Last week, a sketchy rumor surfaced on the web suggesting that Google had collaborated with Samsung to build its own silicon — presumably for future Pixel devices. Now, a report from Axios corroborates some of those details, adding that the chip, codenamed ‘whitechapel’, could appear in Google’s flagship smartphones as soon as next year and, eventually, Chromebooks.

Just as the previous rumblings suggested, the chip was apparently designed in cooperation with Samsung, and Axios sources say Google received early versions of the chip in recent weeks.

The chip, code-named Whitechapel, was designed in cooperation with Samsung, whose state-of-the-art 5-nanometer technology would be used to manufacture the chips, according to a source familiar with Google’s effort.

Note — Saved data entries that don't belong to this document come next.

Calculated properties

We ran SevenNet-l3i5 (machine-learned potential) on PdNi2Au2In (P3m1) and found that its lowest optical phonon at the zone centre (negative if imaginary) is 15.84 cm⁻¹.

When CuSiS2Se (C2/m) (+1.2% biaxial strain in the (001) plane) is calculated with r2SCAN+rVV10, the volume is 21 Å³ per atom.

We ran r²SCAN on Nb4MoGa (P4/mcc) and found that its bulk modulus is 174 GPa.

We ran PET-OMat-S (machine-learned potential) on MnVPt6Ni (Fmm2) and found that its lowest optical phonon at the zone centre (negative if imaginary) is 81.13 cm⁻¹.

When Ca2LaPt2PdPb3 (Amm2) is calculated with r²SCAN, the formation energy is -0.8 eV per atom.

When C10H8Cl2F2N2Pt (P-1) (at 1 GPa) is calculated with HSE06+D3(BJ), the mean electron effective mass is 2.50 electron masses.

When MoRu2Co (Pmm2) is calculated with LDA, the calculated band gap is 0.0 eV.

We ran PBEsol+DMFT on Ni8Sb2P (C2/m) and found that its largest lasting moment of a d shell in the paramagnet is 0.083 μB, its largest instantaneous moment of a d shell is 0.981 μB and its mass enhancement of the quasiparticles is 1.407.

We ran HSE06 on Ba8Cu3Au3Zn2 (Fmm2) (Fmm2 order with 25% unlike pairs) (remark: doubtful: it includes the strain energy of another functional's geometry) and found that its formation energy is -0.3 eV per atom.

When WNbV2C3 (R3m) is calculated with HSE12s, the calculated band gap is 0.0 eV.

We ran HSE12 on Cr3NiN (P-4m2) (on the lattice of Cr3PtN) and found that its largest spin moment on one atom is 2.875 μB.

When La2OsRhSi4 (Amm2) is calculated with OFR2, the formation energy is -0.9 eV per atom.

We ran MACE-MPA-0 (machine-learned potential) on NbWRu2Ni4Si10 (C2) and found that its volume is 15 Å³ per atom.

When cinnabar-type HgO (+1.5% biaxial strain in the (10-10) plane) is calculated with rev-vdW-DF2, the energy relative to the unstrained cell is 1.143 meV/atom and the mean in-plane stress, positive in tension is 0.874 GPa.

We ran LDA on Sr2RuPd3Ga4 (P-4m2) (remark: doubtful: it includes the strain energy of another functional's geometry) and found that its formation energy is -0.6 eV per atom.

When Mg3TaS4 (Cmmm) is calculated with MACE-MPA-0 (machine-learned potential), the bulk modulus is 92 GPa.

We ran WC on Mg3CuO4 (Cmmm) and found that its density of states within about 0.2 eV of the Fermi level is 0.205 states/eV per atom, its spin polarisation near the Fermi level is -98.01 % and its largest spin moment on one atom is 0.571 μB.

We ran LDA on FeRuPt4Ni4 (P4mm) (+1.5% biaxial strain in the (110) plane) and found that its net magnetic moment is 0.6 μB per atom.

When Co6N (P-31m) (spins ferromagnetic) is calculated with r²SCAN, the calculated band gap is 0.0 eV.

When C6H16I2N2Pd (C2/c) (at 4 GPa) is calculated with M05, the calculated band gap is 3.5 eV.

We ran HSE06 on Fe3MnSi4 (R3) and found that its net magnetic moment is 1.1 μB per atom.

When WIr3 (Pm-3m) is calculated with LDA, the density of states within about 0.2 eV of the Fermi level is 0.680 states/eV per atom and the mean Fermi velocity is 4.777 10⁵ m/s.

When Mn3FeHg2Al2 (Fmmm) (on the lattice of Mn3FeZn2Al2) is calculated with HSE06, the calculated band gap is 0.0 eV.

When NaBeAs (P63/mmc) (-2% biaxial strain in the (10-10) plane) is calculated with r²SCAN, the volume is 18 Å³ per atom. Measurements on unstrained NaBeAs (P63/mmc) find a volume of 18.85 Å³/atom (diffraction).

We ran r²SCAN on Ti2V2Cu3 (P3m1) and found that its volume is 13 Å³ per atom.

When HfMo2O8 (P-3m1) is calculated with r2SCAN+D3(BJ), the mean electron effective mass is 0.91 electron masses.

We ran HSE06 on Ca2Al3Ga5 (Amm2) (+1% biaxial strain in the (010) plane) and found that its density of states within about 0.2 eV of the Fermi level is 0.192 states/eV per atom.

When Fe3SiTe2 (P63/mmc) is calculated with rVV10, the density is 6.539 g/cm³, the mean distance to the nearest neighbour is 2.457 Å, the lattice constant a is 3.968 Å, the lattice constant c is 16.79 Å and the mean distance from the Si site to its 3 nearest neighbours is 2.291 Å.

We ran r²SCAN on SnB2TiO6 (R-3) (remark: doubtful) and found that its mean electron effective mass is 2.13 electron masses.

We ran EAM (force field) on FeNi5 (Cmmm) (+1.5% uniaxial strain along [001]) and found that its volume is 11 Å³ per atom.

We ran HSE06 on B2 RuAl (+4.5% shear strain between [001] and [110]) and found that its calculated band gap is 0.0 eV. Measurements on unstrained RuAl (Pm-3m) find a band gap of 0 eV (metallic, no gap).

When K2InBiBr6 (R3) is calculated with GGA-PBEsol, the lattice constant a is 7.951 Å, the lattice constant c is 20.58 Å, the density is 3.897 g/cm³ and the mean distance to the nearest neighbour is 2.975 Å.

Axios isn’t making detailed claims about the chip’s specifications as did the unreliable rumor, but it does say the Google-designed chip will have an 8-core ARM processor, as well as hardware “optimized for Google’s machine-learning technology” in part “dedicated to improving the performance and “always-on” capabilities of Google Assistant.”

It’s worth noting that this isn’t Google’s first foray into silicon. The Pixel Visual Core debuted alongside the Pixel 2 and 2 XL in 2017, and was later included in the Pixel 3 and 3 XL. More recently, Google debuted the Pixel Neural Core, which brought the Visual Core’s boosted image processing as well as additional functionality through the Recorder and Live Transcribe apps.

Axios says that this new Google- and Samsung-designed chip isn’t going to ready for this year’s Pixels — we already know that the Pixel 4a and Pixel 5 are using Qualcomm silicon — but it could be ready for next year’s devices. Down the line, Axios says Google hopes that its own chips will also power Chromebooks.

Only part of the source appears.